## Problem requirements
Using the records below, write out again exactly the lines that begin at the line containing "Hf 1.787 0.093 19.027" and end at the line containing "Hf 3.687 9.214 15.168", and no other lines.

## Supplied records
Relaxed structures: SrCaHfZrO6

In SrCaHfZrO6, every Hf atom was replaced by Ti or Sn. Each began in the structure of SrCaHfZrO6, and the atoms and the lattice relaxed within its symmetry.

SrCaHfZrO6 (F-43m), unstable to distortion according to a learned potential, relaxed in PBE (ABINIT):
{"group": "F-43m", "cell": {"a": 8.28}, "sites": [["Ca", "4d", 0.25, 0.25, 0.75], ["Hf", "4a", 0, 0, 0], ["O", "24f", 0, 0, 0.2489], ["Sr", "4c", 0.25, 0.25, 0.25], ["Zr", "4b", 0, 0, 0.5]]}

SrCaSnZrO6 (F-43m), unstable to distortion according to a learned potential, relaxed in PBE (ABINIT):
{"group": "F-43m", "cell": {"a": 8.235}, "sites": [["Ca", "4d", 0.25, 0.25, 0.75], ["O", "24f", 0, 0, 0.2486], ["Sn", "4a", 0, 0, 0], ["Sr", "4c", 0.25, 0.25, 0.25], ["Zr", "4b", 0, 0, 0.5]]}

SrCaTiZrO6 (F-43m), held on the lattice of SrCaHfZrO6, relaxed in PBE (ABINIT):
{"group": "F-43m", "cell": {"a": 8.28}, "sites": [["Ca", "4d", 0.25, 0.25, 0.75], ["O", "24f", 0, 0, 0.2428], ["Sr", "4c", 0.25, 0.25, 0.25], ["Ti", "4a", 0, 0, 0], ["Zr", "4b", 0, 0, 0.5]]}

Relaxed surfaces of ScBr3 (P63/mcm)

Miller indices refer to the conventional cell with roughly a = 6.5 Å, c = 6.6 Å. A slab's termination, or an adsorbate's site, needn't be the most stable one. Unless it was free, the lattice is the bulk crystal's, which may come from another functional.

A (10-10) slab (18 Br and 6 Sc atoms), relaxed in r2SCAN+rVV10:
24
Lattice="6.6151 0 0 0 6.599 0 0 0 29.9216" pbc="T T F"
Br 4.961 2.269 7.438
Br 1.654 4.33 7.438
Br 1.654 1.227 9.235
Sc 0 3.299 9.235
Sc 3.308 3.299 9.235
Br 4.961 5.372 9.235
Br 4.961 2.265 11.033
Br 1.654 4.334 11.033
Br 1.654 1.036 13.164
Br 4.961 5.563 13.164
Sc 0 0 14.961
Sc 3.308 0 14.961
Br 4.961 2.074 14.961
Br 1.654 4.525 14.961
Br 1.654 1.036 16.757
Br 4.961 5.563 16.757
Br 4.961 2.265 18.888
Br 1.654 4.334 18.888
Br 1.654 1.227 20.687
Sc 0 3.299 20.687
Sc 3.308 3.299 20.687
Br 4.961 5.372 20.687
Br 4.961 2.269 22.484
Br 1.654 4.33 22.484

A (21-30) slab (30 Br and 10 Sc atoms), relaxed in r2SCAN+rVV10:
40
Lattice="6.6151 0 0 0 17.4592 0 0 0 27.6129" pbc="T T F"
Br 4.961 0.851 7.442
Br 1.654 2.808 8.115
Br 1.654 16.745 8.795
Sc 0.001 1.244 9.474
Sc 3.307 1.244 9.474
Br 4.961 7.101 9.604
Br 4.961 3.203 10.152
Br 1.654 9.049 10.279
Br 4.961 17.137 10.833
Br 1.654 5.527 10.959
Br 1.654 1.637 11.512
Sc 0 7.486 11.639
Sc 3.307 7.486 11.639
Br 4.961 13.327 11.771
Br 4.961 9.443 12.319
Br 1.654 15.28 12.444
Br 4.961 5.919 12.999
Br 1.654 11.761 13.123
Br 1.654 7.873 13.678
Sc 0 13.718 13.806
Sc 3.308 13.718 13.806
Br 4.961 2.104 13.935
Br 4.961 15.674 14.49
Br 1.654 4.058 14.614
Br 4.961 12.156 15.169
Br 1.654 0.533 15.293
Br 1.654 14.109 15.842
Sc 0 2.491 15.974
Sc 3.308 2.491 15.974
Br 4.961 8.339 16.101
Br 4.961 4.449 16.654
Br 1.654 10.298 16.78
Br 4.961 0.928 17.334
Br 1.654 6.773 17.461
Br 1.654 2.875 18.009
Sc 3.308 8.733 18.139
Sc 6.614 8.733 18.139
Br 4.961 10.691 18.818
Br 4.961 7.169 19.498
Br 1.654 9.126 20.171

A (11-20) slab (24 Br and 8 Sc atoms), relaxed in r2SCAN+rVV10:
32
Lattice="6.6151 0 0 0 11.4297 0 0 0 28.946" pbc="T T F"
Br 4.961 0 7.44
Br 1.654 1.794 8.473
Br 1.654 9.636 8.473
Sc 0.001 0 9.51
Sc 3.307 0 9.51
Br 4.961 1.795 10.548
Br 4.961 9.635 10.548
Br 4.961 5.715 10.746
Br 1.654 0 11.586
Br 1.654 3.923 11.78
Br 1.654 7.507 11.78
Sc -0.001 5.715 12.819
Sc 3.308 5.715 12.819
Br 4.961 3.92 13.859
Br 4.961 7.51 13.859
Br 4.961 0 14.052
Br 1.654 5.715 14.894
Br 1.654 1.795 15.087
Br 1.654 9.635 15.087
Sc 0.001 0 16.126
Sc 3.307 0 16.126
Br 4.961 1.792 17.166
Br 4.961 9.637 17.166
Br 4.961 5.715 17.36
Br 1.654 0 18.2
Br 1.654 3.92 18.398
Br 1.654 7.51 18.398
Sc 3.308 5.715 19.436
Sc 6.614 5.715 19.436
Br 4.961 3.921 20.473
Br 4.961 7.509 20.473
Br 1.654 5.715 21.505

Relaxed structures: Pt5AgZn4

One point defect at a time was put into Pt5AgZn4: Ag-on-Pt antisite (site 2 of 3); Ag-on-Pt antisite (site 3 of 3). The perfect cell has 40 atoms. Its lattice was held, and the atoms relaxed.

Pt5AgZn4 (P4/mmm), relaxed in r2SCAN:
{"group": "P4/mmm", "cell": {"a": 2.859, "c": 17.803}, "sites": [["Ag", "1d", 0.5, 0.5, 0.5], ["Pt", "1a", 0, 0, 0], ["Pt", "2g", 0, 0, 0.1942], ["Pt", "2g", 0, 0, 0.3853], ["Zn", "2h", 0.5, 0.5, 0.0974], ["Zn", "2h", 0.5, 0.5, 0.2923]]}

Pt5AgZn4 (P4/mmm), relaxed in PBEsol:
{"group": "P4/mmm", "cell": {"a": 2.842, "c": 17.705}, "sites": [["Ag", "1d", 0.5, 0.5, 0.5], ["Pt", "1a", 0, 0, 0], ["Pt", "2g", 0, 0, 0.1948], ["Pt", "2g", 0, 0, 0.3868], ["Zn", "2h", 0.5, 0.5, 0.0977], ["Zn", "2h", 0.5, 0.5, 0.293]]}

A neutral Ag-on-Pt antisite (site 2 of 3) in Pt5AgZn4 (P4/mmm), 40-atom cell, relaxed in r2SCAN:
{"group": "I4mm", "cell": {"a": 5.717, "c": 35.606}, "sites": [["Ag", "2a", 0, 0, 0.0975], ["Ag", "8c", 0.2486, 0.2486, 0.2504], ["Pt", "2a", 0, 0, 0.0015], ["Pt", "2a", 0, 0, 0.1914], ["Pt", "2a", 0, 0, 0.3075], ["Pt", "2a", 0, 0, 0.403], ["Pt", "2a", 0, 0, 0.4978], ["Pt", "2a", 0, 0, 0.5973], ["Pt", "2a", 0, 0, 0.6946], ["Pt", "2a", 0, 0, 0.8074], ["Pt", "2a", 0, 0, 0.9024], ["Pt", "4b", 0, 0.5, 0.0971], ["Pt", "4b", 0, 0.5, 0.1932], ["Pt", "4b", 0, 0.5, 0.3074], ["Pt", "4b", 0, 0.5, 0.4027], ["Pt", "4b", 0, 0.5, 0.4995], ["Zn", "8c", 0.2442, 0.2442, 0.5477], ["Zn", "8c", 0.2444, 0.2444, 0.6473], ["Zn", "8c", 0.2475, 0.2475, 0.9508], ["Zn", "8c", 0.2497, 0.2497, 0.3538]]}

A neutral Ag-on-Pt antisite (site 2 of 3) in Pt5AgZn4 (P4/mmm), 40-atom cell, relaxed in PBEsol:
{"group": "I4mm", "cell": {"a": 5.684, "c": 35.41}, "sites": [["Ag", "2a", 0, 0, 0.0977], ["Ag", "8c", 0.2487, 0.2487, 0.2503], ["Pt", "2a", 0, 0, 0.0013], ["Pt", "2a", 0, 0, 0.1924], ["Pt", "2a", 0, 0, 0.3068], ["Pt", "2a", 0, 0, 0.4027], ["Pt", "2a", 0, 0, 0.4979], ["Pt", "2a", 0, 0, 0.5976], ["Pt", "2a", 0, 0, 0.6951], ["Pt", "2a", 0, 0, 0.8067], ["Pt", "2a", 0, 0, 0.9021], ["Pt", "4b", 0, 0.5, 0.0975], ["Pt", "4b", 0, 0.5, 0.1939], ["Pt", "4b", 0, 0.5, 0.3067], ["Pt", "4b", 0, 0.5, 0.4024], ["Pt", "4b", 0, 0.5, 0.4996], ["Zn", "8c", 0.2447, 0.2447, 0.548], ["Zn", "8c", 0.2452, 0.2452, 0.6475], ["Zn", "8c", 0.2476, 0.2476, 0.9507], ["Zn", "8c", 0.2497, 0.2497, 0.3534]]}

A neutral Ag-on-Pt antisite (site 3 of 3) in Pt5AgZn4 (P4/mmm), 40-atom cell, relaxed in r2SCAN:
{"group": "I4mm", "cell": {"a": 5.717, "c": 35.606}, "sites": [["Ag", "2a", 0, 0, 0.1951], ["Ag", "8c", 0.2482, 0.2482, 0.7504], ["Pt", "2a", 0, 0, 0.0986], ["Pt", "2a", 0, 0, 0.3071], ["Pt", "2a", 0, 0, 0.403], ["Pt", "2a", 0, 0, 0.5001], ["Pt", "2a", 0, 0, 0.5952], ["Pt", "2a", 0, 0, 0.693], ["Pt", "2a", 0, 0, 0.8081], ["Pt", "2a", 0, 0, 0.9031], ["Pt", "2a", 0, 0, 0.9997], ["Pt", "4b", 0, 0.5, 0.097], ["Pt", "4b", 0, 0.5, 0.192], ["Pt", "4b", 0, 0.5, 0.3075], ["Pt", "4b", 0, 0.5, 0.4029], ["Pt", "4b", 0, 0.5, 0.4999], ["Zn", "8c", 0.2452, 0.2452, 0.6455], ["Zn", "8c", 0.2478, 0.2478, 0.0484], ["Zn", "8c", 0.2493, 0.2493, 0.354], ["Zn", "8c", 0.2496, 0.2496, 0.4513]]}

A neutral Ag-on-Pt antisite (site 3 of 3) in Pt5AgZn4 (P4/mmm), 40-atom cell, relaxed in PBEsol:
{"group": "I4mm", "cell": {"a": 5.684, "c": 35.41}, "sites": [["Ag", "2a", 0, 0, 0.1953], ["Ag", "8c", 0.2485, 0.2485, 0.7503], ["Pt", "2a", 0, 0, 0.0987], ["Pt", "2a", 0, 0, 0.3064], ["Pt", "2a", 0, 0, 0.4027], ["Pt", "2a", 0, 0, 0.5001], ["Pt", "2a", 0, 0, 0.5957], ["Pt", "2a", 0, 0, 0.6937], ["Pt", "2a", 0, 0, 0.8074], ["Pt", "2a", 0, 0, 0.9027], ["Pt", "2a", 0, 0, 0.9997], ["Pt", "4b", 0, 0.5, 0.0973], ["Pt", "4b", 0, 0.5, 0.1928], ["Pt", "4b", 0, 0.5, 0.3068], ["Pt", "4b", 0, 0.5, 0.4026], ["Pt", "4b", 0, 0.5, 0.4999], ["Zn", "8c", 0.2457, 0.2457, 0.646], ["Zn", "8c", 0.248, 0.248, 0.0486], ["Zn", "8c", 0.2494, 0.2494, 0.3536], ["Zn", "8c", 0.2496, 0.2496, 0.4511]]}
Relaxed structures: HfSiO4

In HfSiO4, every Hf atom was replaced by Zr or Sn. Each began in the structure of HfSiO4, and the atoms and the lattice relaxed within its symmetry.

SnSiO4 (P2), relaxed in PBEsol (VASP):
{"group": "P2", "cell": {"a": 5.473, "b": 5.512, "c": 8.891, "beta": 98.32}, "sites": [["O", "2e", 0.0401, 0.917, 0.8205], ["O", "2e", 0.059, 0.483, 0.6849], ["O", "2e", 0.2419, 0.3383, 0.001], ["O", "2e", 0.2563, 0.8448, 0.568], ["O", "2e", 0.4041, 0.229, 0.3115], ["O", "2e", 0.4577, 0.6699, 0.8478], ["Si", "1c", 0.5, 0.5041, 0], ["Si", "2e", 0.2043, 0.7365, 0.7287], ["Sn", "1d", 0.5, 0.0576, 0.5], ["Sn", "2e", 0.0773, 0.2506, 0.188]]}
Relaxed structures: Sc4AsSb2Bi

In Sc4AsSb2Bi, every Sc atom was replaced by Ti, La or Lu. Each began in the structure of Sc4AsSb2Bi, and the atoms and the lattice relaxed within its symmetry.

Sc4AsSb2Bi (P2/m), relaxed in PBEsol (GPAW):
{"group": "P2/m", "cell": {"a": 7.015, "b": 4.045, "c": 7.06, "beta": 109.27}, "sites": [["As", "1f", 0, 0.5, 0.5], ["Bi", "1a", 0, 0, 0], ["Sb", "1e", 0.5, 0.5, 0], ["Sb", "1g", 0.5, 0, 0.5], ["Sc", "2m", 0.2378, 0, 0.7333], ["Sc", "2n", 0.2467, 0.5, 0.2629]]}

Ti4AsSb2Bi (P2/m), held on the lattice of Sc4AsSb2Bi, relaxed in PBEsol (GPAW):
{"group": "P2/m", "cell": {"a": 7.015, "b": 4.045, "c": 7.06, "beta": 109.27}, "sites": [["As", "1f", 0, 0.5, 0.5], ["Bi", "1a", 0, 0, 0], ["Sb", "1e", 0.5, 0.5, 0], ["Sb", "1g", 0.5, 0, 0.5], ["Ti", "2m", 0.215, 0, 0.7057], ["Ti", "2n", 0.2338, 0.5, 0.2884]]}

Relaxed structures: TiBi2FeO6

In TiBi2FeO6, every Ti atom was replaced by Co or Ru. Each began in the structure of TiBi2FeO6, and the atoms and the lattice relaxed within its symmetry.

CoBi2FeO6 (C2/m), held on the lattice of TiBi2FeO6, spin-polarized, relaxed in PBEsol (VASP):
{"group": "C2/m", "cell": {"a": 5.64, "b": 5.414, "c": 7.67, "beta": 90.43}, "sites": [["Bi", "4i", 0.0829, 0, 0.2602], ["Co", "2d", 0, 0.5, 0.5], ["Fe", "2b", 0, 0.5, 0], ["O", "4e", 0.25, 0.25, 0], ["O", "4f", 0.25, 0.25, 0.5], ["O", "4i", 0.0233, 0.5, 0.7449]]}

Relaxed surfaces of K2HfSe3 (Cmc21)

Miller indices refer to the conventional cell with roughly a = 12.2 Å, b = 8.6 Å, c = 7.2 Å. A slab's termination, or an adsorbate's site, needn't be the most stable one. Unless it was free, the lattice is the bulk crystal's, which may come from another functional.

A (100) slab (4 Hf, 8 K and 12 Se atoms), relaxed in r2SCAN+rVV10:
24
Lattice="7.0931 0 0 0 8.5619 0 0 0 25.7865" pbc="T T F"
K 5.728 1.533 7.916
K 2.181 7.028 7.916
Se 3.63 4.011 7.98
Se 0.084 4.551 7.98
Se 1.312 1.082 9.735
Hf 1.725 3.514 9.736
Hf 5.272 5.048 9.736
Se 4.859 7.48 9.735
Se 3.565 4.15 11.547
Se 0.019 4.412 11.547
K 5.46 1.412 11.813
K 1.913 7.15 11.813
K 1.913 2.869 13.974
K 5.46 5.693 13.974
Se 0.019 0.131 14.24
Se 3.565 8.431 14.24
Hf 5.272 0.767 16.051
Se 4.859 3.199 16.052
Se 1.312 5.362 16.052
Hf 1.725 7.795 16.051
Se 0.084 0.27 17.806
Se 3.63 8.292 17.806
K 2.181 2.748 17.871
K 5.728 5.814 17.871

A (110) slab (4 Hf, 8 K and 12 Se atoms), relaxed in r2SCAN+rVV10:
24
Lattice="7.0931 0 0 0 7.5713 0 0 0 29.7407" pbc="T T F"
K 5.257 2.968 8.012
Se 4.983 7.46 8.776
Se 0.153 4.242 10.054
K 1.995 1.136 10.215
Se 3.696 3.92 10.559
Hf 5.333 5.987 10.714
Hf 1.759 5.074 11.932
Se 0.069 7.056 12.288
Se 3.619 6.89 12.495
K 5.565 2.223 12.632
Se 1.331 3.653 13.884
K 5.535 5.466 14.817
K 1.988 0.615 14.924
Se 4.878 2.427 15.856
K 2.019 3.858 17.109
Se 0.072 6.761 17.245
Se 3.615 6.596 17.453
Hf 5.306 1.006 17.809
Hf 1.787 0.093 19.027
Se 0.15 2.16 19.182
K 5.542 4.944 19.526
Se 3.7 1.838 19.687
Se 1.437 6.191 20.964
K 1.711 3.112 21.728

A (311) slab (8 Hf, 16 K and 24 Se atoms), relaxed in r2SCAN+rVV10 with the first 22 atoms held:
48
Lattice="10.3749 0 0 1.3166 11.0402 0 0 0 28.3408" pbc="T T F"
Se 9.729 10.214 11.798
Hf 9.213 5.235 11.857
Se 6.608 5.203 12.139
K 6.687 8.518 12.152
K 2.242 1.171 12.297
Se 9.914 3.008 12.588
Se 3.238 8.925 12.603
K 6.641 1.775 12.726
K 3.512 5.468 12.87
Hf 11.016 8.467 12.93
Se 9.186 6.886 13.939
Se 5.816 10.608 14.402
Se 2.887 3.152 15.109
Hf 3.687 9.214 15.168
K 10.22 1.456 15.464
Se 11.458 9.182 15.45
K 7.091 5.15 15.608
Se 6.771 1.864 15.914
Se 4.388 6.987 15.9
K 1.115 5.754 16.037
Hf 4.174 1.406 16.241
K 8.362 9.447 16.181
Se 6.038 2.767 7.678
Se 1.8 1.341 8.352
K 7.857 7.964 8.402
K 1.96 4.614 8.779
Se 4.919 6.508 8.75
Hf 4.22 1.515 8.928
Se 8.704 4.916 9.249
K 3.266 9.191 9.353
K 9.035 1.601 9.478
Hf 6.126 4.569 9.608
Se 6.344 10.396 9.731
Se 4.233 3.121 10.868
Se 0.947 6.629 11.08
Se 9.304 3.731 17.352
Se 3.771 10.782 17.374
Hf 7.28 2.305 18.453
Se 7.844 7.304 18.466
K 1.169 8.8 18.701
Se 4.687 2.247 18.776
K 4.762 5.576 18.97
Se 8.256 0.172 19.124
K 1.347 2.404 19.189
Hf 9.14 5.354 19.263
K 6.513 10.088 19.526
Se 1.2 5.731 19.723
Se 7.57 3.887 20.58

A (201) slab (6 Hf, 12 K and 18 Se atoms), relaxed in r2SCAN+rVV10 with the first 12 atoms held:
36
Lattice="8.5619 0 0 -4.281 9.4505 0 0 0 28.9767" pbc="T T F"
K -1.399 4.046 12.467
Se -1.118 7.512 12.866
Se 0.186 0.977 13.048
Hf -3.528 7.833 13.149
Se 4.095 5.4 13.392
K 2.882 2.55 14.166
K 1.399 6.708 14.811
Se 5.399 0.723 15.21
Se -0.186 3.639 15.392
Hf 7.809 1.045 15.493
Se 4.467 8.061 15.735
K 5.68 5.212 16.509
K 2.609 8.387 7.844
Se 3.893 0.23 8.297
Se 4.302 4.815 8.299
Se 7.376 2.056 8.771
Hf 4.984 2.398 8.886
K -1.446 6.682 9.335
K 1.508 1.529 10.141
Se 4.213 7.729 10.635
Se 1.099 5.125 10.729
Hf 3.518 5.199 10.797
Se 4.376 2.697 11.33
K 1.434 9.239 11.673
K -1.339 9.417 17.263
Se -0.001 6.324 17.519
Se 3.097 3.395 17.654
Hf 0.67 3.71 17.877
Se -0.343 1.337 18.17
K 2.748 7.735 18.588
K 5.551 2.866 19.861
Hf -0.7 6.52 19.918
Se 5.405 6.534 19.899
Se 0.192 4.184 20.489
Se 0.181 8.782 20.534
K 1.387 0.392 20.843
Relaxed structures: Si/Si0.84375Ge0.15625 on Si0.3125Ge0.6875(001)

Each layer is strained to the substrate's lattice, and an alloy is one quasirandom cell.

Bulk Si0.84375Ge0.15625, strained in its (001) plane (5 Ge and 27 Si atoms), relaxed in r2SCAN+rVV10:
32
Lattice="7.8941 0 0 0 7.8941 0 0 0 10.7372" pbc="T T T"
Si 0.001 0.026 0.693
Ge 3.947 0.03 0.687
Si 0.024 3.922 0.671
Si 3.922 3.918 0.664
Si 1.953 0.011 2.039
Si 5.942 0.01 2.04
Si 1.977 3.935 2.017
Ge 5.917 3.934 2.017
Si 1.994 5.918 3.339
Si 1.97 1.976 3.371
Si 5.924 1.951 3.392
Si 5.9 5.941 3.359
Si 0.003 1.973 4.71
Si 3.944 1.969 4.703
Ge 0.004 5.922 4.707
Si 3.944 5.925 4.7
Si 3.944 0.004 6.04
Si 3.947 3.943 6.033
Si 0.003 0.028 6.061
Si 0 3.919 6.054
Si 1.977 0.011 7.377
Si 5.917 0.011 7.378
Si 1.973 3.937 7.37
Si 5.921 3.937 7.371
Si 1.974 1.975 8.72
Si 5.92 1.978 8.726
Si 1.969 5.921 8.673
Si 5.925 5.917 8.679
Si 3.943 1.995 10.041
Ge 3.943 5.897 10.037
Si 0.004 1.971 10.064
Ge 0.004 5.924 10.061

A superlattice of the two layers (8 Ge and 88 Si atoms), relaxed in r2SCAN:
96
Lattice="7.8941 0 0 0 7.8941 0 0 0 32.0569" pbc="T T T"
Si 0.006 0.021 0.69
Si 0 3.926 0.691
Si 3.947 3.949 0.657
Si 3.942 7.892 0.666
Si 1.979 0.002 2.009
Si 5.915 0.002 1.999
Si 1.981 3.945 2.002
Si 5.914 3.945 2.001
Si 1.978 1.975 3.334
Si 5.916 1.973 3.331
Si 1.975 5.919 3.33
Si 5.919 5.921 3.326
Si 0 1.974 4.656
Si 3.948 1.974 4.663
Si -0.001 5.92 4.655
Si 3.948 5.92 4.658
Si 0 0 5.984
Si 0 3.947 5.985
Si 3.948 3.948 5.988
Si 3.947 7.893 5.987
Si 1.973 0 7.314
Si 5.921 0 7.314
Si 1.973 3.947 7.314
Si 5.921 3.947 7.314
Si 1.974 1.973 8.643
Si 5.92 1.974 8.642
Si 1.974 5.921 8.643
Si 5.92 5.921 8.642
Si 3.948 1.974 9.972
Si 7.893 1.973 9.969
Si 3.948 5.921 9.972
Si 7.893 5.922 9.969
Si 3.949 0.001 11.301
Si 7.892 0 11.299
Si 0 3.947 11.295
Si 3.947 3.947 11.302
Si 1.969 3.949 12.626
Si 5.925 3.949 12.627
Si 1.972 7.893 12.623
Si 5.922 7.893 12.634
Si 1.966 1.972 13.948
Si 5.928 1.978 13.958
Si 1.968 5.922 13.954
Si 5.926 5.917 13.964
Si 0.005 1.971 15.298
Si 3.942 1.994 15.264
Si 0.005 5.923 15.296
Si 3.942 5.902 15.272
Si 0.001 0.002 16.639
Ge 3.946 0.008 16.628
Si 0.025 3.946 16.616
Si 3.922 3.94 16.606
Si 1.953 0.003 17.988
Si 5.942 0.003 17.989
Si 1.977 3.942 17.964
Ge 5.916 3.942 17.965
Si 1.971 1.976 19.314
Si 5.923 1.952 19.335
Si 1.995 5.917 19.294
Si 5.899 5.94 19.315
Si 3.944 1.969 20.649
Si 0.003 1.973 20.655
Ge 0.004 5.921 20.659
Si 3.944 5.925 20.653
Si 0.004 0.03 22.009
Si 3.944 0.006 21.988
Si 0 3.917 22.002
Si 3.947 3.942 21.981
Si 1.977 0.011 23.325
Si 5.917 0.011 23.326
Si 1.973 3.936 23.318
Si 5.921 3.937 23.319
Si 1.969 5.921 24.62
Si 5.925 5.917 24.626
Si 1.974 1.974 24.668
Si 5.921 1.978 24.673
Si 0.004 1.971 26.011
Si 3.943 1.994 25.989
Ge 0.004 5.924 26.009
Ge 3.943 5.897 25.985
Si 3.922 3.917 27.35
Si 0.001 0.026 27.378
Ge 3.947 0.03 27.373
Si 0.024 3.922 27.356
Si 1.952 0.012 28.724
Si 5.943 0.012 28.726
Si 1.976 3.934 28.702
Ge 5.917 3.933 28.703
Si 1.995 5.917 30.02
Si 5.9 5.94 30.042
Si 1.97 1.976 30.06
Si 5.925 1.952 30.082
Si 0.004 1.974 31.403
Si 3.943 1.968 31.392
Ge 0.005 5.919 31.39
Si 3.943 5.925 31.379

## Answer for this exercise
Hf 1.787 0.093 19.027
Se 0.15 2.16 19.182
K 5.542 4.944 19.526
Se 3.7 1.838 19.687
Se 1.437 6.191 20.964
K 1.711 3.112 21.728

A (311) slab (8 Hf, 16 K and 24 Se atoms), relaxed in r2SCAN+rVV10 with the first 22 atoms held:
48
Lattice="10.3749 0 0 1.3166 11.0402 0 0 0 28.3408" pbc="T T F"
Se 9.729 10.214 11.798
Hf 9.213 5.235 11.857
Se 6.608 5.203 12.139
K 6.687 8.518 12.152
K 2.242 1.171 12.297
Se 9.914 3.008 12.588
Se 3.238 8.925 12.603
K 6.641 1.775 12.726
K 3.512 5.468 12.87
Hf 11.016 8.467 12.93
Se 9.186 6.886 13.939
Se 5.816 10.608 14.402
Se 2.887 3.152 15.109
Hf 3.687 9.214 15.168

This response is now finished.